Newsweek, the Republican "Pledge, " and the Constitution outside the courts
Mark.Scarberry at pepperdine.edu
Tue Sep 28 20:51:58 PDT 2010
With regard to the "Constitution outside the courts," a subject on which several list members have written:
What does it say about the state of our media that Ben Adler, national editor of Newsweek.com, would make the following assertion concerning the Republicans' "Pledge to America" (http://pledge.gop.gov/ <http://pledge.gop.gov/> ):
"Other proposals follow the contract [1994 GOP 'Contract with America'] playbook by calling for changes to the legislative process so as to rein in government. For instance, Politico notes <http://www.politico.com/news/stories/0910/42566_Page2.html> , 'In one standout procedural promise that could prove difficult to keep, Republicans say they will let any lawmaker offer an amendment to a bill that would cut spending.' This is just harmless theatrics. Not so harmless, however, is the promise to require every bill to be certified as constitutional before it is voted on. We have a mechanism for assessing the constitutionality of legislation, which is the independent judiciary. An extraconstitutional attempt to limit the powers of Congress is dangerous even as a mere suggestion, and it constitutes an encroachment on the judiciary."
(Copied from http://www.newsweek.com/blogs/the-gaggle/2010/09/22/gop-pledge-to-america-looks-unlikely-to-inspire.html <http://www.newsweek.com/blogs/the-gaggle/2010/09/22/gop-pledge-to-america-looks-unlikely-to-inspire.html> .)
Here is a description of the author's position with Newsweek (from http://www.newsweek.com/authors/ben-adler.html <http://www.newsweek.com/authors/ben-adler.html> ):
"Since September 2009, he has been back in New York, editing Newsweek's online political and national affairs content as National Editor of Newsweek.com, and thanking God every time he has a slice of pizza."
Mr. Adler apparently is not a lawyer, but shouldn't a person in his position understand that Congress at least has the right to consider whether legislation is consistent with the Constitution? I suppose most of us think that Congress has not only a right but a duty to do so. But for someone in Mr. Adler's position to argue that Congress does not even have the right to do so is surprising.
I suppose if the required certification were something other than Congress's certification, then Mr. Adler would have a point. What if the House adopted a rule prohibiting consideration of any bill that had not been determined by the ABA -- or the Federalist Society or American Constitution Society -- to be consistent with the Constitution? Even then, though, it would not be an encroachment on the judiciary but rather an improper delegation of Congress's own duty.
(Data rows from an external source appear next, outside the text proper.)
With r2SCAN meta-GGA, we obtain for orthorhombic Mo₅Nb₆Ru (Immm) (remark: metallic, and in good metals electrons carry most of the heat) a Pugh's ratio B/G of 2.45, a longitudinal sound velocity of 6.10 km s⁻¹, a transverse sound velocity of 3.14 km s⁻¹, a mean acoustic wave velocity of 3.51 km s⁻¹, a θ_Debye of 410 K and a minimum lattice contribution to the thermal conductivity of 1.1 W m-1 K-1.
With r2SCAN meta-GGA, we obtain for monoclinic Au₄CuHf (C2/m) an Au–Au nearest-neighbor distance of 2.82 Å, a NN Hf–Au separation of 2.82 Å and a NN Cu–Au separation of 2.83 Å.
Calculations on FeCo (C2/m) with r2SCAN meta-GGA yield a number of electrons in occupied 3d states per Fe atom of 6.7, an occupied Fe 3d band centre relative to E_F of -3.07 eV, a number of electrons in occupied 3d states per Co atom of 7.7 and an occupied Co 3d band centre relative to E_F of -3.03 eV.
Calculations on hexagonal EuGaSn (P6₃/mmc) with r2SCAN meta-GGA yield a Bader volume averaged over Eu sites of 22.0 Å³, a Bader volume averaged over Ga sites of 22.9 Å³ and a Bader volume averaged over Sn sites of 35.5 Å³.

S2 W1, sheet, +1.6% uniaxial strain in its plane, at right angles to a shortest lattice vector; PET-OMat-S (machine-learned potential); lowest Γ-point phonon frequency excluding acoustic modes (imaginary reported as negative): 283.4 cm-1
Co1 Ni1 Pd2 (Pmm2, No. 25); EAM (force field); bulk modulus B_0: 174 GPa
tsumoite (BiTe); PBE+D3(BJ); c44: 39.23 GPa; ν_H: 0.248
O2 Sc2 Se1 (I4/mmm, No. 139); rev-vdW-DF2; reciprocal of the direction-averaged inverse hole effective mass: 0.497 m_0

That's not to say whether the "Pledge to America" is good or bad; I hadn't even skimmed it until a few minutes ago. Its intro includes a somewhat lame riff on the Declaration of Independence. "Whenever the agenda of government becomes destructive of these ends, it is the right of the people to institute a new governing agenda and set a different course." Of course it is the right of the people to vote out the elected members of our government and thus to attempt to set a different course, whether or not the agenda of the current elected members is destructive of the ends stated in the "Pledge."
But the "Pledge" does not seem to include the certification requirement discussed by Mr. Adler. Here is the closest it seems to come:
"We will require each bill moving through Congress to include a clause citing the specific constitutional authority upon which the bill is justified."
Again, I've only skimmed it, and there could be a more formal certification requirement hiding somewhere in the "Pledge.".
A question for those interested in the Constitution outside the courts: Is a self-imposed requirement that each bill state its constitutional basis helpful in calling Congress to fidelity to the Constitution and in helping voters to evaluate that fidelity?
And a more general con law question that I should know the answer to but don't: If a statute states its constitutional basis (e.g., section 5 of the 14th Am.), will a court reviewing it consider whether Congress had power to enact it under another provision (e.g., the Commerce Clause) to enact the legislation?